Stacked on PR 1 (Kompress) and PR 2 (CodeCompressor). Until those merge, this PR's diff against main also includes their content; review #1 and #2 first. Once they land, this PR shrinks to the dispatch wiring + flag (~250 lines, mostly the routing test).

Type of Change

  • Bug fix (non-breaking change that fixes an issue)
  • New feature (non-breaking change that adds functionality)
  • Breaking change (fix or feature that would cause existing functionality to change)
  • Documentation update
  • Performance improvement
  • Code refactoring (no functional changes)

Changes Made

  • headroom-core: transforms/live_zone.rsdispatch_compressor routes SourceCode -> CodeCompressor (always-on; grammars are statically linked, constructs in microseconds with no I/O) and PlainText -> Kompress (cache-only, gated). Adds set_kompress_enabled + warm_live_zone_compressors.
  • headroom-core: transforms/kompress.rs — small additions to support the dispatcher's cache-only path.
  • headroom-proxy: config.rs / main.rs--enable-kompress / HEADROOM_PROXY_ENABLE_KOMPRESS flag (default off; Kompress carries a ~261 MB model so it is opt-in, mirroring the Python config.enable_kompress).

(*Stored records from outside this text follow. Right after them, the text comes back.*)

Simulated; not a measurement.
{"formula": "Bi7O5F11", "space_group": "C2", "property": "Seebeck coefficient against doping and temperature", "of": {"carriers": "holes"}, "method": {"name": "Boltzmann equation at a constant relaxation time, on HSE06's bands with spin–orbit coupling, as our own script fitted them to its levels and r²SCAN's", "program": "The DFT code and BoltzTraP2 26.3.1", "known_error": "In our only tests with gaps over 1 eV in r²SCAN, on three oxides and TiCoSb, whose gaps reach 2.2 eV, it fell short of all 14 measured coefficients, typically by a third."}, "notes": ["BoltzTraP2 interpolated the bands from 139 k-points that symmetry leaves distinct, and misses further points near the edges by about 1 meV.", "Each mass is that of one parabolic band with as many holes and the same conductivity or Seebeck coefficient.", "The values without an axis are for grains of all orientations side by side. In so low a symmetry the axes are the conductivity's principal ones, which are found anew at each doping and temperature.", "While one sign of carrier conducts, the coefficient depends on how the relaxation time changes with energy, and not on its length. The second set of values has scattering in proportion to the density of states, which in doped crystals missed measurements by more, nearly always falling short, and sometimes had the wrong sign.", "Doping only moves the Fermi level in the static crystal's bands, which is crude at 10²¹ per cm³. Phonon drag and polarons are left out, and whether the crystal can be so doped or so heated isn't calculated.", "The remaining notes are on the crystal's structure and ground state.", "With spin–orbit coupling a gap in r²SCAN is usually too narrow, so it needn't be nearer the real one than the gap without."], "caution": "Some of these results are doubtful; see the notes after them.", "structure": {"cell": {"a": 13.547, "b": 5.536, "c": 9.178, "beta": 95.73}, "sites": [["Bi", "2a", 0, 0, 0], ["Bi", "4c", 0.0693, 0.6078, 0.7119], ["Bi", "4c", 0.1251, 0.0232, 0.4206], ["Bi", "4c", 0.193, 0.5953, 0.1392], ["O", "2b", 0, 0.8096, 0.5], ["O", "4c", 0.0573, 0.8233, 0.2257], ["O", "4c", 0.107, 0.7295, 0.9499], ["F", "2b", 0, 0.3037, 0.5], ["F", "4c", 0.0578, 0.3321, 0.2169], ["F", "4c", 0.1418, 0.972, 0.6918], ["F", "4c", 0.179, 0.2434, 0.981], ["F", "4c", 0.1894, 0.6587, 0.4643], ["F", "4c", 0.2439, 0.9671, 0.2419]], "relaxed_in": "r²SCAN", "starting_structure": "a measured one from the Crystallography Open Database"}, "values": {"net_doping_per_cm3": [1e+18, 1e+19, 1e+20, 1e+21], "seebeck_coefficient_microvolt_per_K": {"300 K": [760, 562, 363, 157], "600 K": [780, 582, 383, 178], "900 K": [805, 606, 408, 207]}, "seebeck_coefficient_with_scattering_by_density_of_states_microvolt_per_K": {"300 K": [768, 570, 374, 190], "600 K": [816, 618, 420, 218], "900 K": [825, 626, 427, 223]}, "seebeck_coefficient_by_axis_microvolt_per_K": {"best conducting": {"300 K": [766, 568, 369, 162], "600 K": [782, 583, 384, 178], "900 K": [802, 603, 405, 203]}, "second": {"300 K": [747, 549, 350, 148], "600 K": [775, 577, 378, 173], "900 K": [798, 600, 401, 199]}, "third": {"300 K": [734, 535, 336, 133], "600 K": [780, 582, 384, 186], "900 K": [850, 652, 454, 265]}}, "conductivity_over_relaxation_time_1e18_per_ohm_m_s": {"300 K": [0.0034, 0.034, 0.34, 3.1], "600 K": [0.0025, 0.025, 0.25, 2.3], "900 K": [0.002, 0.02, 0.2, 1.8]}, "conductivity_over_relaxation_time_by_axis_1e18_per_ohm_m_s": {"best conducting": {"300 K": [0.0075, 0.075, 0.75, 7.1], "600 K": [0.0056, 0.056, 0.56, 5.2], "900 K": [0.0045, 0.045, 0.45, 4.2]}, "second": {"300 K": [0.002, 0.02, 0.19, 1.7], "600 K": [0.0013, 0.013, 0.13, 1.2], "900 K": [0.001, 0.01, 0.1, 0.95]}, "third": {"300 K": [0.00077, 0.0076, 0.075, 0.63], "600 K": [0.00049, 0.0049, 0.049, 0.43], "900 K": [0.00043, 0.0043, 0.043, 0.41]}}, "fermi_level_below_the_valence_band_top_eV": {"300 K": [-0.18, -0.12, -0.06, 0.01], "600 K": [-0.39, -0.27, -0.15, -0.02], "900 K": [-0.62, -0.44, -0.26, -0.07]}, "conductivity_mass_in_electron_masses": {"300 K": [8.3, 8.3, 8.3, 9.0], "600 K": [11, 11, 11, 12], "900 K": [14, 14, 14, 15]}, "seebeck_mass_in_electron_masses": {"300 K": [7.9, 7.9, 7.8, 6.5], "600 K": [4.6, 4.6, 4.6, 3.9], "900 K": [3.7, 3.7, 3.7, 3.4]}, "highest_power_factor_over_relaxation_time_1e10_W_per_m_K2_s": {"300 K": 8.2, "600 K": 7.3, "900 K": 7.9}, "doping_at_that_power_factor_per_cm3": {"300 K": 7e+20, "600 K": 8e+20, "900 K": 1e+21}, "seebeck_coefficient_at_that_power_factor_microvolt_per_K": {"300 K": 193, "600 K": 199, "900 K": 207}, "gap_of_these_bands_eV": 4.7}, "ground_state": {"method": "r²SCAN", "program": "dft", "energy_above_hull_meV_per_atom": 0, "magnetic_order": "none"}, "notes_on_the_results": {"notes": ["The holes are so heavy that they may hop rather than move in bands, which the calculation assumes.", "The bands are r²SCAN's, corrected by a fit to HSE06's own levels at 36 k-points. Near the edges the fit misses a point that is left out of it by about 3 meV, on average.", "The bands have a gap of 4.70 eV, against a gap of 3.95 eV in r²SCAN with spin–orbit coupling.", "Within 0.3 eV of their top, the valence bands have maxima at the zone-boundary point k = (1, 0, 0) (one valley), at a point near k = (0.79, 0.32, −0.31) (2 valleys, in one spin–orbit branch, 0.21 eV lower), at a point near k = (0.71, 0.29, −0.27) (4 valleys, in one spin–orbit branch, 0.23 eV lower), at a point near k = (0.99, 0.32, −0.5) (2 valleys, in one spin–orbit branch, 0.26 eV lower) and further off at other points. Here k is in the reciprocal axes of the conventional cell. Valleys with a barrier of under 15 meV between them count as one. Where the coupling parts the spins, a valley that is named for a point may lie beside it.", "The highest power factor is sought among the dopings of 10¹⁷ to 10²¹ per cm³ that give the coefficient the carriers' own sign, and leave the Fermi level within 0.5 eV of the gap. At 900 K it is still rising at one of those limits.", "The remaining notes are on the crystal's structure and ground state.", "Without spin–orbit coupling, a wide gap in r²SCAN of an oxide of Bi is typically within about 10% of the measured edge of absorption."]}, "run_times": {"this_property": ["r²SCAN+SOC single point with band energies, 4 runs (23 atoms, 30 k-points): from 30 s (bands at 6 k-points) to 91 s (bands at 70 k-points) on 16 vCPUs (AMD EPYC), summing to 4.2 min.", "Gaussian-process model of a hybrid's correction to the bands, 3 runs: 2 to 3 s each on 4 vCPUs (Intel Xeon), summing to 8 s.", "HSE06+SOC single point with band energies, 5 runs (23 atoms, 15 k-points, bands at 6 k-points, light settings): 1.9 to 2.7 min each on 32 vCPUs, summing to 11 min.", "BoltzTraP2, band interpolation and Boltzmann transport (23 atoms, 32 bands, 139 irreducible k-points): 7 s on 4 vCPUs (Intel Xeon).", "BoltzTraP2, band interpolation and search for valleys (23 atoms, 32 bands, 139 irreducible k-points): 2 s on 4 vCPUs (Intel Xeon).", "Together these used 7.1 vCPU-hours."]}}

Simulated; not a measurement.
{"formula": "Ti5CuSb2", "space_group": "I4/mcm", "property": "surface energy and work function", "of": {"face": "(1 1 0)", "terminations": ["Ti2Sb2, with 2 Ti at 1.57 Å beneath it as cut", "2 Ti, with Sb at 0.85 Å beneath it as cut"]}, "method": {"name": "r²SCAN on a slab", "program": "dft", "known_error": "In our r²SCAN tests on four faces of Fe and Ni, work functions were 0.25 to 1.0 eV too low, and Fe's mean surface energy matched measurement; other magnets' are untested."}, "notes": ["Those differ slightly, which adds to the error of any difference between the runs, and can by itself fail a check.", "The slab was started in the crystal's magnetic order, and no other was tried at the face.", "The surface stress is rough: in our test on one face of a metal, it went from 0.8 to 1.9 N/m with the mesh and the thickness.", "The moments are sizes, for each element's outermost atoms, however deep those lie. Each is within a sphere whose radius is about 0.4 of its atom's shortest bond, so a change in that bond at the face changes the value by that alone.", "The cut breaks 26.5 Ti–Sb (2.74 to 3.01 Å) and 26.5 Ti–Ti (3.14 to 3.34 Å) bonds per nm², for the two new faces together.", "The slab's two sides differ, so its energy and stress are their means, and any pair of numbers is in the order of the terminations.", "The slab is bare and stoichiometric. A learned potential (PET-OMat) chose its cut and starting positions, from which r²SCAN relaxed it, with its middle held. A reconstruction may have been missed, and no other thickness was tried.", "The values leave out spin–orbit coupling."], "caution": "The crystal's structure or ground state is in some doubt; see the notes after the results.", "structure": {"cell": {"a": 10.418, "c": 5.123}, "sites": [["Ti", "4b", 0, 0.5, 0.25], ["Ti", "16k", 0.0735, 0.2135, 0], ["Cu", "4a", 0, 0, 0.25], ["Sb", "8h", 0.1641, 0.6641, 0]], "relaxed_in": "r²SCAN", "starting_structure": "a calculated one from the Materials Project", "slab": {"atoms": 64, "thickness_A": 14.7, "surface_cell": {"a": 5.12, "b": 14.73, "gamma": 90.0}}}, "values": {"mean_surface_energy_J_per_m2": 1.54, "work_function_eV": [3.98, 3.89], "mean_tensile_surface_stress_averaged_over_directions_N_per_m": 1.3, "outer_atoms_move_out_from_slab_middle_A": [{"Ti": -0.19, "Sb": 0.09}, {"Ti": -0.23}], "moment_within_spheres_of_topmost_atoms_μB": [{"Ti": 0.07}, {"Ti": 1.03}], "their_moment_within_spheres_in_the_crystal_μB": [{"Ti": 0.24}, {"Ti": 0.37}]}, "ground_state": {"method": "r²SCAN", "program": "dft", "energy_above_hull_meV_per_atom": 17, "magnetic_order": "antiferromagnetic"}, "notes_on_the_results": {"notes": ["Another cut of this face gives 1.35 J/m².", "The remaining notes are on the crystal's structure and ground state.", "DFT often gives a metal weak moments that the real one lacks, so this one's may not be real."]}, "run_times": {"this_property": ["The learned potential PET-OMat, first guess at the structure, which DFT may not use (32 atoms): 9 s on 4 vCPUs (AMD EPYC).", "The learned potential PET-OMat, screening and relaxations of candidate slabs, 3 runs (at most 96 atoms): from 58 s (1 face) to 1.9 min (7 faces) on 16 vCPUs, summing to 4.1 min.", "r²SCAN relaxation in a fixed cell (32 atoms, 32 k-points, spin-polarised, cell with vacuum, 5 steps): 2.7 min on 16 vCPUs (AMD EPYC).", "r²SCAN relaxation in a fixed cell (64 atoms, 24 k-points, spin-polarised, cell with vacuum, 6 steps): 14 s on one H100 GPU.", "r²SCAN single point, 3 runs (spin-polarised): from 91 s (32 atoms, 66 k-points, cell with vacuum) to 4.7 min (64 atoms, 44 k-points, cell with vacuum) on 16 vCPUs, summing to 11 min.", "r²SCAN single point, 2 runs (32 atoms, spin-polarised): 7 s (462 k-points) and 8 s (396 k-points) on one H100 GPU.", "r²SCAN relaxation in a fixed cell (64 atoms, 24 k-points, spin-polarised, cell with vacuum, 6 steps): 5.2 min on one H100 GPU.", "r²SCAN single point (64 atoms, 44 k-points, spin-polarised, cell with vacuum): 74 min on 32 vCPUs (Intel Xeon).", "r²SCAN relaxation in a fixed cell (96 atoms, 16 k-points, spin-polarised, cell with vacuum, 6 steps): 13 min on 16 vCPUs (AMD EPYC).", "r²SCAN single point (96 atoms, 30 k-points, spin-polarised, cell with vacuum): 12 min on 16 vCPUs (AMD EPYC).", "Together these used 51 vCPU-hours and 5.6 min of an H100.", "These runs were for 4 cuts of its faces together."]}}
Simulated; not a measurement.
{"formula": "La2ScRh3Sb4", "space_group": "P-4m2", "property": "orbital make-up of the electronic states", "method": {"name": "r²SCAN, with Löwdin's projections of the states", "program": "our DFT code", "known_error": "In our tests on 61 crystals, our DFT code and VASP agreed within 0.05 eV on a centre and 1 point on a share nine times in ten, but another choice of orbitals often changes a share by 10 to 60% of itself, and typically moves a centre by 0.1 eV, or by 0.3 for an early metal's d and 0.7 for a metal's p."}, "notes": ["Our DFT code projects the states on free atoms' orbitals, made orthogonal by Löwdin's method, and our own script averages over energy, so counts and shares are approximate.", "A shell's centre is the mean energy of the middle 80% of its filled states, over all its element's atoms, and its marks are the means around their 10% and 90% points. Its count includes its share of the bonds, so a formally empty shell has one too.", "Energies are from the Fermi level, and states are counted down to −12 eV, or −17 for La 5d, Sc 3d, Sb 5s and Sb 5p. A shell may have gaps between its marks, so its centre is a mean and needn't be a level. Weight in a distant band can pull a mark far out, and the centre too.", "Densities of states are of both spins, and are converged to about 5%, except beside narrow peaks and in dips. Those at the Fermi level are averaged over about 0.1 eV, so beside a steep edge they take in its tail.", "The rest of the states lies in shells that aren't named, such as most elements' outer s, or in no orbital, as between the atoms. Most metals' empty p shells aren't projected on, so their neighbours' counts and shares take in part of that weight.", "The d shells of La and Sc are wide enough to take in part of the neighbours' states, so their weight in the filled states and at the Fermi level can be too high.", "The f shell of La is empty in the free atom, so its count is mixed in from other states, and its weight in the filled states and at the Fermi level depends much on the projection.", "These states are calculated without spin–orbit coupling, which would split Sb 5p."], "structure": {"cell": {"a": 4.542, "c": 11.168}, "sites": [["La", "2g", 0, 0.5, 0.266], ["Sc", "1a", 0, 0, 0], ["Rh", "1b", 0.5, 0.5, 0], ["Rh", "2g", 0, 0.5, 0.6151], ["Sb", "1c", 0.5, 0.5, 0.5], ["Sb", "1d", 0, 0, 0.5], ["Sb", "2g", 0, 0.5, 0.8516]], "relaxed_in": "r²SCAN", "starting_structure": "a calculated one from the Alexandria database"}, "values": {"filled_shells": {"La 5d": {"electrons_per_atom": 2.1, "centre_eV": -2.49, "lower_mark_eV": null, "upper_mark_eV": -0.5}, "La 4f": {"electrons_per_atom": 0.2, "centre_eV": -1.58, "lower_mark_eV": -4.6, "upper_mark_eV": -0.2}, "Sc 3d": {"electrons_per_atom": 1.8, "centre_eV": -1.89, "lower_mark_eV": -5.6, "upper_mark_eV": -0.3}, "Rh 4d": {"electrons_per_atom": 8.5, "centre_eV": -2.51, "lower_mark_eV": -4.6, "upper_mark_eV": -1.0}, "Sb 5s": {"electrons_per_atom": 1.5, "centre_eV": -10.07, "lower_mark_eV": -11.5, "upper_mark_eV": -6.4}, "Sb 5p": {"electrons_per_atom": 3.4, "centre_eV": -3.55, "lower_mark_eV": -5.7, "upper_mark_eV": -1.1}}, "states_at_the_fermi_level_per_eV_per_atom": 0.44, "mean_states_per_eV_per_atom_in_ranges_from_the_fermi_level": {"−1.5 to 0 eV": 0.7, "−0.3 to 0 eV": 0.47, "0 to 0.3 eV": 0.41, "0 to 1.5 eV": 0.56}, "shares_at_the_fermi_level_percent": {"Rh 4d": 32, "Sb 5p": 20, "La 5d": 18, "Sc 3d": 17, "La 4f": 4, "Sb 5s": 3, "the rest": 5}, "states_at_the_fermi_level_per_eV_per_atom_of_its_element": {"La 5d": 0.4, "La 4f": 0.095, "Sc 3d": 0.77, "Rh 4d": 0.48, "Sb 5s": 0.031, "Sb 5p": 0.22}}, "ground_state": {"method": "r²SCAN", "program": "our DFT code", "energy_above_hull_meV_per_atom": 106, "magnetic_order": "none"}, "notes_on_the_results": {"notes": ["Part of La 5d lies far down, among the s bands, which pull its lower mark down to −7.5 eV, so that isn't given as a value.", "Within 1.5 eV of the Fermi level the density of states, per eV and atom and averaged over about 0.1 eV, is highest (1.20) at +1.00 eV. It stays above half of that from +0.73 to +1.13 eV. Within 1.5 eV of the Fermi level it is lowest (0.27) at +0.35 eV."]}, "run_times": {"this_property": ["Our DFT code, r²SCAN single point with density of states (10 atoms, 256 k-points, 1,350-point k-mesh for the density of states): 26 s on 16 vCPUs (AMD EPYC)."]}}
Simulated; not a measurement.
{"material": "3 layers of H-MoTe₂, stacked as AbA BaB AbA", "series": ["3 layers of H-MoTe₂: the stacking changes"], "method": "Plane-wave PAW DFT in VASP, with static nuclei and a dipole correction, for a free-standing stack. It's relaxed in r²SCAN+rVV10 at 380 eV and 12×12 k-points, and again in each of rev-vdW-DF2, optB86b-vdW and LDA, on that method's own lattice. The lattice is the lone layer's. HSE06-D3(BJ) gives single points on the r²SCAN+rVV10 structures, at 350 eV and 9×9 k-points. Levels are generalised Kohn–Sham ones, on the mesh and the lines of symmetry, or for HSE06 on its mesh and at the main method's edges and valleys. Spin–orbit coupling is left out unless it's named, and starts with spin were tried in r²SCAN+rVV10. Each layer's type of structure is assumed, and it may never have been made in that form. The stacking is chosen, and keeps its threefold symmetry. It needn't be the lowest. The FFT grids are set by hand, so that compared runs share them, and VASP warns wherever one is under its accurate size.", "definitions": "A stacking's letters are its planes' sites from the bottom, with capitals for the anions and a space between layers. Two layers are parallel if the sites run the same way from the first plane of each to its second. The binding energy is against the layers alone on the same lattice, per area of one interface, and a spacing is between the facing planes of atoms. The potential's step is the electrostatic potential in the vacuum above less that below, and so is positive where the dipole points up. An electron's vacuum level is that much higher below than above. The polarisation is the dipole per area, which is ε₀ times the step. The moved electrons are those that cross the middle of a gap as the layers are put together.", "known_errors": ["Against measurements, r²SCAN+rVV10's mean absolute error, as a share of their mean, is 16% for the steps of BN's and four dichalcogenides' parallel stacks of 2 to 6 layers (chiefly Wang et al., arXiv:2108.07659, and Cao et al., arXiv:2407.20303; 14 values, mostly too low; 18% in changes between like cases, with 13 of 16 the right way; mark met); 0.3% for hexagonal layers' lattice constants, against their bulk crystals' (11 values, mostly too high; 2.2% in changes between like cases, with 53 of 53 the right way; mark met); 1.6% for the distances between layers' middles, against their bulk crystals' (13 values, mostly too high; 3.4% in changes between like cases, with 67 of 67 the right way; mark met). The marks are our own, and were set beforehand.", "r²SCAN+rVV10's steps are 10% off measured ones in bilayers and 20% in thicker stacks, for BN and dichalcogenides. It puts MoS₂'s above those of WS₂, MoSe₂ and WSe₂, where the one study of all four puts it lowest.", "The LDA has no long-range dispersion. Its binding energies in an early sample of bilayers differ from r²SCAN+rVV10's by 34% (144 cases, mostly below, and 50% at worst).", "Band edges and gaps weren't checked against measurements. These methods' gaps, HSE06's included, are usually under a free layer's quasiparticle gap."], "layers": [{"layer": "H-MoTe₂", "structure": "trigonal prismatic (H)", "r²SCAN+rVV10": {"own_lattice_constant_A": 3.536, "strain_percent": 0.0, "size_of_its_own_step_V": 0.0}}], "each_layer_against_the_one_below": ["antiparallel", "antiparallel"], "lattice_constant_A": {"r²SCAN+rVV10": 3.536, "rev-vdW-DF2": 3.523, "optB86b-vdW": 3.518, "LDA": 3.465}, "binding_energy_meV_per_A2": {"r²SCAN+rVV10": 22.52, "rev-vdW-DF2": 24.01, "optB86b-vdW": 26.09, "LDA": 15.59}, "spacings_from_the_bottom_A": {"r²SCAN+rVV10": [3.528, 3.528], "rev-vdW-DF2": [3.405, 3.405], "optB86b-vdW": [3.409, 3.409], "LDA": [3.287, 3.287]}, "potential's_step_mV": {"r²SCAN+rVV10": 0.0, "rev-vdW-DF2": 0.0, "optB86b-vdW": 0.0, "LDA": 0.0, "HSE06-D3(BJ)": 0.0}, "methods_agree_on_its_sign": "too small to tell", "polarisation_pC_per_m": {"r²SCAN+rVV10": 0.0, "rev-vdW-DF2": 0.0, "optB86b-vdW": 0.0, "LDA": 0.0, "HSE06-D3(BJ)": 0.0}, "rise_of_the_mean_potential_at_the_atoms_from_each_layer_to_the_next_mV": {"r²SCAN+rVV10": [6.5, -6.5], "rev-vdW-DF2": [9.6, -9.6], "rev-vdW-DF2 with spin–orbit coupling": [8.3, -8.3], "optB86b-vdW": [9.1, -9.1], "LDA": [13.4, -13.4], "HSE06": [8.6, -8.6]}, "electrons_moved_up_across_each_gap_1e12_per_cm2": {"r²SCAN+rVV10": [-0.12, 0.12]}, "gap_eV": {"r²SCAN+rVV10": 1.036, "rev-vdW-DF2": 0.848, "rev-vdW-DF2 with spin–orbit coupling": 0.813, "optB86b-vdW": 0.867, "LDA": 0.78, "HSE06": 1.36}, "valence_and_conduction_edges_against_the_vacuum_above_eV": {"r²SCAN+rVV10": [-5.005, -3.969], "rev-vdW-DF2": [-4.998, -4.15], "rev-vdW-DF2 with spin–orbit coupling": [-4.943, -4.13], "optB86b-vdW": [-4.964, -4.097], "LDA": [-4.986, -4.206], "HSE06": [-5.15, -3.79]}, "their_places": {"r²SCAN+rVV10": ["Γ, with 20%, 60% and 20% on the layers from the bottom", "0.60 of the way from Γ to K, with 25%, 50% and 25% on the layers from the bottom"], "rev-vdW-DF2 with spin–orbit coupling": ["K, with 45%, 10% and 45% on the layers from the bottom", "0.60 of the way from Γ to K, with 25%, 50% and 25% on the layers from the bottom"], "HSE06": ["K, with 28%, 44% and 28% on the layers from the bottom", "0.60 of the way from Γ to K, with 25%, 50% and 25% on the layers from the bottom"]}, "r²SCAN+rVV10_structure": {"cell_A": [[3.0624, -1.7681, 0.0], [3.0624, 1.7681, 0.0], [0.0, 0.0, 32.0]], "fractional_positions": {"Te": "0.0000 0.0000 0.2211; 0.0000 0.0000 0.3335; 0.3333 0.3333 0.4438; 0.3333 0.3333 0.5562; 0.0000 0.0000 0.6665; 0.0000 0.0000 0.7789", "Mo": "0.3333 0.3333 0.2773; 0.0000 0.0000 0.5000; 0.3333 0.3333 0.7227"}}, "run_times": ["r²SCAN+rVV10 relaxation in VASP, 3 runs (3 atoms): 48 to 120 s each on 8 vCPUs (AMD EPYC, Intel Xeon).", "r²SCAN+rVV10 relaxation in VASP (9 atoms): 308 s on 16 vCPUs (AMD EPYC).", "r²SCAN+rVV10 single point and bands in VASP (9 atoms): 221 s on 16 vCPUs (AMD EPYC).", "rev-vdW-DF2 relaxation in VASP, 3 runs (3 to 9 atoms): 64 to 337 s each on 8 vCPUs (AMD EPYC).", "rev-vdW-DF2 single point and bands in VASP (9 atoms): 130 s on 16 vCPUs (AMD EPYC).", "rev-vdW-DF2 single point and bands with spin–orbit coupling in VASP (9 atoms): 422 s on 32 vCPUs (AMD EPYC).", "optB86b-vdW relaxation in VASP, 3 runs (3 to 9 atoms): 65 to 691 s each on 8 vCPUs (AMD EPYC).", "optB86b-vdW single point and bands in VASP (9 atoms): 112 s on 16 vCPUs (Intel Xeon).", "LDA relaxation in VASP, 3 runs (3 to 9 atoms): 40 to 210 s each on 8 vCPUs (AMD EPYC, Intel Xeon).", "LDA single point and bands in VASP (9 atoms): 181 s on 16 vCPUs (AMD EPYC).", "r²SCAN+rVV10 single points with spin in VASP (9 atoms): 489 s on 16 vCPUs (AMD EPYC).", "r²SCAN+rVV10 single points of the layers, together and alone, in VASP (9 atoms): 219 s on 16 vCPUs (AMD EPYC).", "HSE06-D3(BJ) single point in VASP (9 atoms): 2,524 s on 32 vCPUs (AMD EPYC)."]}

Startup sets the gate and fires an off-request-path cache-only warm-up when enabled.
  • tests: flipped/added live-zone dispatch routing tests.
  • CHANGELOG.md: Unreleased entries for both compressors.

Testing

  • Unit tests pass (pytest) — N/A for runtime (Rust change)
  • Linting passes (ruff check .) — also cargo clippy -D warnings
  • Type checking passes (mypy headroom) — N/A (Rust-only runtime change)
  • New tests added for new functionality
  • Manual testing performed

Test Output

# Rust suites
cargo test -p headroom-core   ->  918 passed, 3 ignored (14 suites)
cargo test -p headroom-proxy  ->  407 passed (34 suites)
cargo test -p headroom-core --test live_zone_dispatch  ->  routing tests green

# Parity still byte-exact after wiring
[code_aware_compressor] total=30 matched=30 skipped=0 diffed=0
[kompress             ] total=21 matched=21 skipped=0 diffed=0

cargo clippy -p headroom-core -p headroom-proxy -p headroom-parity -- -D warnings  ->  No issues found
cargo fmt --check  ->  clean
ruff check . && ruff format --check .  ->  All checks passed

Real Behavior Proof

  • Environment: Linux (WSL2, kernel 6.6), Rust stable toolchain.
  • Exact command / steps: cargo test -p headroom-core and cargo test -p headroom-proxy; cargo test -p headroom-core --test live_zone_dispatch; re-ran the parity harness to confirm wiring did not perturb output.
  • Observed result: 918 core + 407 proxy tests pass; live-zone dispatch routing tests green; parity remains 30/30 code + 21/21 kompress; clippy and fmt clean. With the gate off (default), PlainText passes through unchanged; with --enable-kompress and a cold cache, dispatch still passes plain text through (Kompress unavailable) rather than blocking.
  • Not tested: end-to-end against a live provider (dispatcher is covered by integration tests, not live traffic in this PR); alternate ONNX execution providers (default CPU EP here).

Review Readiness

  • I have performed a self-review
  • This PR is ready for human review

Additional Notes

  • Split of feat(rust): port CodeCompressor + Kompress live-zone compressors to Rust (parity-gated) #1143 — PR 3 of 3. Lands the engines from PR 1 + PR 2 into the dispatcher.
  • CCR markers are left to the dispatcher: both engines return the compressed string only; live-zone CCR uses the <<ccr:>> convention, so fixtures are recorded with enable_ccr=False for determinism.
  • pytest/mypy checklist items are N/A — Rust change; equivalent gates are cargo test + cargo clippy, run above.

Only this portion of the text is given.